Tuesday, May 18, 2010

Libertarian and Conservative Talk

I think that I am finally getting a handle of sorts on the political debate with Conservatives and Libertarians. That handle is this. Conservatives and Libertarians are actually idealists of a kind and they are talking about something that is so far outside of the realities of our situation that meaning is hopelessly lost. The closest theoretical political ally in the last two centuries would be the Marxists. Marx himself was a blatant humanist idealist who could weave a fine tale about the uprising of the Proletariat and the resulting Communist society in which the state would literally wither away. But even when the revolution was finally carried into a real experiment, as we all know, the reality was far different from the idealistic fantasy.

The fact is that societies change over a very long time scale and rarely, if ever, change dramatically because of an ideal destiny. Marx was probably correct in suggesting that society changes because of the "material conditions" and so long as the material conditions remain more-or-less the same our society will continue on its course.

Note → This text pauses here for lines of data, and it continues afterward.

First-principles data

orthorhombic Fe2Ni5Pd5 in Pmm2, orthorhombic, Pmm2 order with 67% unlike pairs by EAM (force field) -> atomic volume 13 Å3/atom
orthorhombic RuCoPtPd in Pmmm, orthorhombic, on the lattice of FeCoPtPd by LDA -> theoretical bandgap 0.0 eV
rhombohedral RbLaS2 in R-3m, rhombohedral, on the lattice of RbLaSe2 by PBEsol -> harmonic average of the effective mass of holes over crystal directions 0.811 mₑ
monoclinic Sc4Te3S4 in C2/m, monoclinic by r2SCAN -> me* 0.30 mₑ
RuPtNiAl in F-43m by PBEsol -> mean carrier speed at the Fermi energy 1.635 10⁵ m/s
trigonal Al2Bi2Se5 in P-3m1, trigonal by HSE06 -> theoretical bandgap 0.0 eV
orthorhombic Ag2PtI3Br in Amm2, orthorhombic, on the lattice of K2PtI3Br by PBEsol (remark: without LO-TO splitting) -> top zone-centre optical mode 237 1/cm
rhombohedral CeGa in R-3m, rhombohedral by PBEsol -> mean carrier speed at the Fermi energy 3.279 10⁵ m/s
monoclinic Ba3Cu2P4 in C2/m, monoclinic by HISS -> atomic volume 23 Å3/atom
monoclinic ZrTa3C4 in C2/m, monoclinic, +0.8% uniaxial strain along [100] by r2SCAN -> unit-cell edge length a 10.70 Å, lattice constant b 3.187 Å, unit-cell parameter c 5.532 Å, volumetric mass density 12.20 g/cm3, average nearest-neighbour interatomic distance 2.237 Å, shortest Zr–neighbor distance in the first coordination shell 2.305 Å
orthorhombic Co5Ni3 in Cmmm, orthorhombic, +0.75% uniaxial strain along [100] by r2SCAN -> unit-cell edge length a 6.981 Å, lattice constant b 7.087 Å, unit-cell parameter c 3.442 Å, volumetric mass density 9.180 g/cm3, average nearest-neighbour interatomic distance 2.445 Å, shortest Ni–neighbor distance in the first coordination shell 2.431 Å
rhombohedral NiCo3Ge3Si in R3, rhombohedral, -0.8% biaxial strain in the (10-10) plane by PBEsol -> density of states within about 0.2 eV of the Fermi energy 0.425 states/eV per atom, elastic strain energy 1.598 meV atom⁻¹, half-trace of the in-plane stress tensor (compression negative) -2.790 GPa
Hf4Ru2NiGa in R-3m by SevenNet-0 (machine-learned potential) -> minimum optical phonon frequency ω_min at the Γ point (imaginary modes negative) 35.75 1/cm
monoclinic Ti2Nb2Cr6CoNi in P2/m, monoclinic by HSE06 -> theoretical bandgap 0.0 eV
C12H12N2Te2 in P-1, at 6 GPa by HSE06+D3 -> atomic volume 9 Å3/atom; vs lab value: C12H12N2Te2 (P-1) at ambient pressure: volume = 11.63 Å³/atom (93 K, diffraction)
orthorhombic FeIr2Co in Pmmn, orthorhombic, -1% biaxial strain in the (001) plane by PBEsol (remark: doubtful) -> net magnetization 0.6 Bohr magnetons per atom
tetragonal Co2PdNi4 in I4mm, tetragonal by HSE06 -> net magnetization 1.1 Bohr magnetons per atom
monoclinic HfSc5Ru8In2 in P2/m, monoclinic by optB86b-vdW (remark: doubtful: it includes the strain energy of another functional's geometry) -> enthalpy of formation -0.5 eV atom⁻¹
rhombohedral K2InBiI6 in R3, rhombohedral by PBEsol (remark: without LO-TO splitting) -> top zone-centre optical mode 107 1/cm
delafossite copper indium oxide in R-3m, rhombohedral by GW (G0W0 from PBE) -> theoretical bandgap 1.5 eV
tetragonal Cr2FeGaN in P4/mmm, tetragonal by PBEsol -> unit-cell edge length a 3.763 Å, unit-cell parameter c 3.743 Å, volumetric mass density 7.631 g/cm3, average nearest-neighbour interatomic distance 2.032 Å, shortest N–neighbor distance in the first coordination shell 1.871 Å, maximum first-shell bond length around nitrogen 1.881 Å
MgSn2HgSe4 in Imma, Imma order with 62% unlike pairs by PBEsol -> atomic volume 24 Å3/atom
orthorhombic bismuth tungsten oxide in Aea2, orthorhombic, +1% biaxial strain in the (100) plane by MACE-MPA-0 (machine-learned potential) -> atomic volume 15 Å3/atom; vs lab value: unstrained Bi2WO6 (Pca21): volume = 13.55 Å³/atom (diffraction)
rhombohedral SrMg2Sb2O8 in R-3, rhombohedral by revTPSS -> theoretical lowest direct bandgap 2.351 eV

That is not a particularly happy course. I am probably no more happy with the present station of government than are Conservatives or Libertarians.

The material conditions of our society have been, for some time, something that might fairly be called "corporate feudalism." In classic feudalism, government was in the hands of the church and monarchy. Beneath them were arrayed a small host of land-owning nobles and a very tiny merchant class. By far the great horde of people were serfs who lived and worked on land owned by the nobles and paid most of their productivity to the nobles in rent. Today, the plight of most people is no different except that corporations have replaced the nobles. A representative government has replaced the monarchy while church and state have supposedly been separated (though it's hard to convince yourself of that at times). As in classic feudal times, very few individual people actually own very much; the great majority of wealth lies in the hands of corporations to whom we all pay rent (though we may like to call these "mortgages" etc.).

Over the last several decades there have been some interesting changes in the material conditions of our society and I believe that these foretell more about our future than any of the idealistic scrabbling. Corporations have become international in a massive movement we endearingly call "globalization." What is cloaked behind the scenes of globalization is the fact that corporations are no longer responsible (or responsive) to any particular society. Hence, what will the so-called nation state hold in its future? Corporations are already arranging for their own military security and they can hide their wealth in any out-of-the-way place in the world.

In reality, it seems to me, Liberals, Conservatives, Libertarians, and Anarchists are caught up in a self-destructive fight against each other over something that is quietly fading from view --- civil society in its ideal form. When global corporations rule the roost, none of us will have much to say about the future.